• _Source passage_:
- - -

[v10,00/12] AMD broadcast TLB invalidation

Message ID	20250211210823.242681-1-riel@surriel.com (mailing list archive)
Headers	show Return-Path: <owner-linux-mm@kvack.org> From: Rik van Riel <riel@surriel.com> To: x86@kernel.org Cc: linux-kernel@vger.kernel.org, bp@alien8.de, peterz@infradead.org, dave.hansen@linux.intel.com, zhengqi.arch@bytedance.com, nadav.amit@gmail.com, thomas.lendacky@amd.com, kernel-team@meta.com, linux-mm@kvack.org, akpm@linux-foundation.org, jackmanb@google.com, jannh@google.com, mhklinux@outlook.com, andrew.cooper3@citrix.com Subject: [PATCH v10 00/12] AMD broadcast TLB invalidation Date: Tue, 11 Feb 2025 16:07:55 -0500 Message-ID: <20250211210823.242681-1-riel@surriel.com> MIME-Version: 1.0 Content-Transfer-Encoding: 8bit Sender: owner-linux-mm@kvack.org Precedence: bulk
Series	AMD broadcast TLB invalidation \| expand [v10,00/12] AMD broadcast TLB invalidation [v10,01/12] x86/mm: make MMU_GATHER_RCU_TABLE_FREE unconditional [v10,02/12] x86/mm: remove pv_ops.mmu.tlb_remove_table call [v10,03/12] x86/mm: consolidate full flush threshold decision [v10,04/12] x86/mm: get INVLPGB count max from CPUID [v10,05/12] x86/mm: add INVLPGB support code [v10,06/12] x86/mm: use INVLPGB for kernel TLB flushes [v10,07/12] x86/mm: use INVLPGB in flush_tlb_all [v10,08/12] x86/mm: use broadcast TLB flushing for page reclaim TLB flushing [v10,09/12] x86/mm: enable broadcast TLB invalidation for multi-threaded processes [v10,10/12] x86/mm: do targeted broadcast flushing from tlbbatch code [v10,11/12] x86/mm: enable AMD translation cache extensions [v10,12/12] x86/mm: only invalidate final translations with INVLPGB

Rik van Riel Feb. 11, 2025, 9:07 p.m. UTC

Add support for broadcast TLB invalidation using AMD's INVLPGB instruction.

This allows the kernel to invalidate TLB entries on remote CPUs without
needing to send IPIs, without having to wait for remote CPUs to handle
those interrupts, and with less interruption to what was running on
those CPUs.

- - -

• _Task statement_:
Use the patch series message on AMD broadcast TLB invalidation to answer these:
(a) Which instruction does the series use to add support for broadcast TLB invalidation?
(b) What is the title of patch 04/12 in the series?
(c) What does the kernel no longer need to send in order to invalidate TLB entries on remote CPUs?

- - -

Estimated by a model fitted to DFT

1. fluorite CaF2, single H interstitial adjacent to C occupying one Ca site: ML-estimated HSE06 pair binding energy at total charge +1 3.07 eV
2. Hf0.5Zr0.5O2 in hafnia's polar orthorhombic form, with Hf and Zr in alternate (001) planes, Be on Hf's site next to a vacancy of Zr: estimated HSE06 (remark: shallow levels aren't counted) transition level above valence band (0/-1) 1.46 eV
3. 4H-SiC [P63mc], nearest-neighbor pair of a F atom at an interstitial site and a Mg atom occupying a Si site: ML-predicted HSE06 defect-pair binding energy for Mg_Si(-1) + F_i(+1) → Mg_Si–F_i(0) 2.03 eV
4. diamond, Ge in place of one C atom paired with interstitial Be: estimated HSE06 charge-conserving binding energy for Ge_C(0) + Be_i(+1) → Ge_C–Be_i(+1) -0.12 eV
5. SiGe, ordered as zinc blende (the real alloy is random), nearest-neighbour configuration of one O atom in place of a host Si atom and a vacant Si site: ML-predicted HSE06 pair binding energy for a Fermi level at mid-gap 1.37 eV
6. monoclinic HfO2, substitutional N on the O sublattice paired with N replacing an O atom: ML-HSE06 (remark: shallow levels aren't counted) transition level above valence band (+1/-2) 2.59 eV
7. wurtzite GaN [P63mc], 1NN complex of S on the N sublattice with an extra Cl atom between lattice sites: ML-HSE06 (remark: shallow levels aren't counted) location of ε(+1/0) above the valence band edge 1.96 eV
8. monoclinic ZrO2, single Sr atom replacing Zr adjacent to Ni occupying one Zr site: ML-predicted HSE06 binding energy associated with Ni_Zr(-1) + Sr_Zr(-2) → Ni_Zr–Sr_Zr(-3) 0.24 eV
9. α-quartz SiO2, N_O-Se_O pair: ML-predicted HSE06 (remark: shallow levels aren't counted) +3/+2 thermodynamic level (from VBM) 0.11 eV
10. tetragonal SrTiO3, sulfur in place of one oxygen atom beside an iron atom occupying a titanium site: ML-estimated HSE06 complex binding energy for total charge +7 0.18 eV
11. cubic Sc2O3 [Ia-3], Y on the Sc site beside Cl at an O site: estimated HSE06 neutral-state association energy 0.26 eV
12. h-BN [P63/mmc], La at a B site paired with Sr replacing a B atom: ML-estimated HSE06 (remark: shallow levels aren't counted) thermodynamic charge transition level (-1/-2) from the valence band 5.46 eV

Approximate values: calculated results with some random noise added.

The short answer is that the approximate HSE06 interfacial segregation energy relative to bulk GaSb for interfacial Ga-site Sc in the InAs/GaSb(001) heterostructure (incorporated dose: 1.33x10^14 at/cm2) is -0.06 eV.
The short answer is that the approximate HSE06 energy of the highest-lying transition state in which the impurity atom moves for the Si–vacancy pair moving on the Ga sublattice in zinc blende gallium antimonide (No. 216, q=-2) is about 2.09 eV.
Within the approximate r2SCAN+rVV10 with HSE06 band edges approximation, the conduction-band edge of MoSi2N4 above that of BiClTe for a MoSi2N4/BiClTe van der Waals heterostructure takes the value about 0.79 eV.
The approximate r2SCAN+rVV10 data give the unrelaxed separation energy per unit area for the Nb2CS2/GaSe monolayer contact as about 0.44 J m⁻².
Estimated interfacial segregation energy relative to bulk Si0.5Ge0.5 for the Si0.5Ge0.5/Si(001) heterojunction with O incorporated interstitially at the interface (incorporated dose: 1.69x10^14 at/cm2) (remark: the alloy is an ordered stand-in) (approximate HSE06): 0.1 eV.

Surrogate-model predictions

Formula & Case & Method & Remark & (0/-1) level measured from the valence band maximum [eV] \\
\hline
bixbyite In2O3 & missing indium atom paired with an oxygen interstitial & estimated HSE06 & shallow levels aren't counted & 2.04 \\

- - -

• _Exercise response_:
(a) AMD's INVLPGB instruction
(b) x86/mm: get INVLPGB count max from CPUID
(c) IPIs